Poland’s government plans to raise the corporate income tax rate paid by banks from 19 per cent to 30 per cent in 2026, a steep increase designed to help finance what officials call unprecedented defence needs.
Deputy finance minister Jaroslaw Neneman told the state-owned Polish Press Agency that the higher rate would be temporary. “To finance growing defence spending, the Ministry of Finance plans to increase the income tax rate on banks,” he said, adding that it would be cut to 26 per cent in 2027 and to 23 per cent in later years (https://biznes.pap.pl).
Neneman said the ministry also intends to soften the separate levy on bank assets, trimming the banking tax by 10 per cent in 2027 and 20 per cent in 2028. “After that, we could consider working on modifying the banking tax,” he noted in the same interview.
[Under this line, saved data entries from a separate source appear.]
Simulation summary

With r2SCAN+rVV10, we obtain for the (001) surface of RbGaC9Te2 (space group Fmmm) a surface energy σ of 0.12 J/m2.
Calculations on the (30-1) surface plane of IrIn31Sb32 (space group Cm) with DFT-r2SCAN yield an adsorption energy of intact CH4 (r²SCAN) of -0.09 eV.
Calculations on BaRuO3 (space group P-6m2) with DFT-r2SCAN yield a theoretical density of 6.57 g/cc, a ΔE vs. competing phases of 29 meV atom⁻¹ and an E_coh per atom of 5.39 eV per atom.
Calculations on W3MoS8 (space group P-6m2) with r2SCAN+rVV10 yield a cell volume per atom of 18.1 A^3/atom.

Calculated properties

* GeInSb$_3$Te$_7$ (P3m1, no. 156): LDA density of states within about 0.4 eV of the Fermi level 0.214 states/eV per atom
* VNb$_4$ZrN$_6$ (P3m1, no. 156), lattice parameters set to RuNb$_4$VN$_6$ values: PBEsol density of states within about 0.4 eV of the Fermi level 0.524 states/eV per atom
* Mo$_2$WTiSi$_8$ (I$\bar{4}$m2, no. 119): AM05 formation energy -0.6 eV per atom
* ordered In$_{0.5}$Al$_{0.5}$N (P3m1, no. 156), +0.5% [0001] uniaxial strain: PBEsol (remark: without LO-TO splitting) highest zone-center phonon frequency 702 cm⁻¹
* ordered Hg$_{0.5}$Zn$_{0.5}$Se (P3m1, no. 156): LDA formation energy -0.4 eV per atom
* HfZrS3O (Pm): MACE-MPA-0 (machine-learned potential) energy relative to the Amm2 order -13.20 meV/atom
* CuCo$_2$Li$_3$O$_6$ (C2/m, no. 12): LDA+U (remark: doubtful) largest spin moment on one atom 2.793 μB
* ideal β-cristobalite silica, +1.2% [111] uniaxial strain: LDA theoretical band gap 6.5 eV [measured: unstrained SiO2 (quartz, P3121): band gap 9.0 eV (approximate)]
* ordered Ge$_{0.2}$Sn$_{0.8}$S$_{0.4}$Te$_{0.6}$ (I4mm, no. 107), pressurized to 1 GPa: r2SCAN lattice constant a 4.301 Å, lattice constant c 30.60 Å, density 5.835 g/cm³, mean distance to the nearest neighbour 2.800 Å, shortest distance from Te to its first shell of neighbours 2.956 Å, longest distance from Te to its first shell of neighbours 3.613 Å
* SnSi2GeO8 (C2), +3.6% uniaxial strain along [010], other dimensions held: HSE06 theoretical smallest direct gap 5.311 eV
* ordered LiTa$_{0.5}$Nb$_{0.5}$O$_3$ (R3, no. 146), biaxially strained by +2.25% in the (10$\bar{1}$0) plane: MACE-MPA-0 (machine-learned potential) volume 12 Å³ per atom
* ordered Y$_5$Ge$_{1.5}$Si$_{1.5}$ (P$\bar{6}$2m, no. 189): PET-OMAD-S (machine-learned potential) volume 24 Å³ per atom
* ordered Ge$_{1.5}$Si$_{1.5}$N$_4$ (Pm, no. 6): PBEsol theoretical smallest direct gap 3.297 eV
* CrVP2 (P-3m1), on the lattice of CrVAs2: PBEsol density of states within about 0.2 eV of the Fermi level 0.730 states/eV per atom, mean Fermi velocity 2.521 10⁵ m/s, spin polarisation near the Fermi level 6.07 %, largest spin moment on one atom 2.355 μB
* InBi (indium bismuthide) (Fm$\bar{3}$m, no. 225): CHGNet 0.3.0 (machine-learned potential) volume 33 Å³ per atom [measured: InBi (P4/nmm): volume 29.88 Å³/atom (diffraction)]
* VMnP$_2$ (Pmn2$_1$, no. 31), -2% [100] uniaxial strain: PBEsol lattice constant a 3.011 Å, lattice constant b 5.305 Å, lattice constant c 5.958 Å, density 5.857 g/cm³, mean distance to the nearest neighbour 2.303 Å, shortest distance from V to its first shell of neighbours 2.296 Å
* SnMn$_3$ (P6$_3$/mmc, no. 194), biaxially strained by +1.6% in the (0001) plane: PBE (remark: doubtful) density of states within about 0.2 eV of the Fermi level 0.909 states/eV per atom, spin polarisation near the Fermi level 1.71 %
* HfTa$_2$Si$_6$ (C222, no. 21): PET-OMat-S (machine-learned potential) lowest optical phonon at the zone centre (negative if imaginary) 92.74 cm⁻¹
* CdZnSeS (Pmm2), -1% biaxial strain in the (001) plane: MACE-MPA-0 (machine-learned potential) energy relative to the unstrained cell 0.840 meV/atom, mean in-plane stress, positive in tension -0.551 GPa
* Ba (P63/mmc): PBEsol volume 59 Å³ per atom [measured: Ba (Im-3m): volume 63.44 Å³/atom (300 K, diffraction)]
* TaPb$_2$ScS$_6$ (Fm$\bar{3}$m, no. 225): PBEsol density 6.098 g/cm³, mean distance to the nearest neighbour 2.599 Å, lattice constant a 9.680 Å, mean distance from the S site to its 2 nearest neighbours 2.420 Å
* zincblende boron phosphide (F$\bar{4}$3m, no. 216), -4.5% biaxial strain in (111), no Poisson relaxation: PBEsol mean distance to the nearest neighbour 1.889 Å, shortest distance from B to its first shell of neighbours 1.889 Å, longest distance from B to its first shell of neighbours 1.931 Å
* AlB$_3$N$_2$As$_2$ (R3m, no. 160): PBEsol density of states within about 0.2 eV of the Fermi level 0.040 states/eV per atom
* Ni$_6$Ca$_2$P$_5$ (I4/mmm, no. 139), +3% [001] uniaxial strain: PBEsol mean transverse strain -0.813 %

A written statement from the finance ministry estimated the income-tax change would generate about 6.5 billion zlotys (US$1.8 billion) of additional revenue in 2026 and more than 20 billion zlotys over the next decade, calling it “a significant contribution from the banking sector to financing state budget expenditures”.
Warsaw has sharply increased defence outlays since Russia’s invasion of neighbouring Ukraine in 2022 and intends to allocate five per cent of gross domestic product to its armed forces in 2026. Rising borrowing costs and slower economic growth have nonetheless tightened fiscal space, prompting policy makers to look for new sources of cash.
Banks are already subject to a 0.0366 per cent monthly tax on assets as well as the 19 per cent corporate rate. Lenders have long argued that the asset levy squeezes profitability and curtails credit expansion, but the ministry said the income-tax rise would be paired with relief on the banking tax to “balance the burden.”
The ruling coalition holds a comfortable majority and has typically secured passage of fiscal legislation, though debate is expected when the bill reaches the Sejm later this year.
Poland’s banking regulator has warned that sustained pressure on profits could slow lending, but the government argues the sector remains well capitalised after several robust quarters.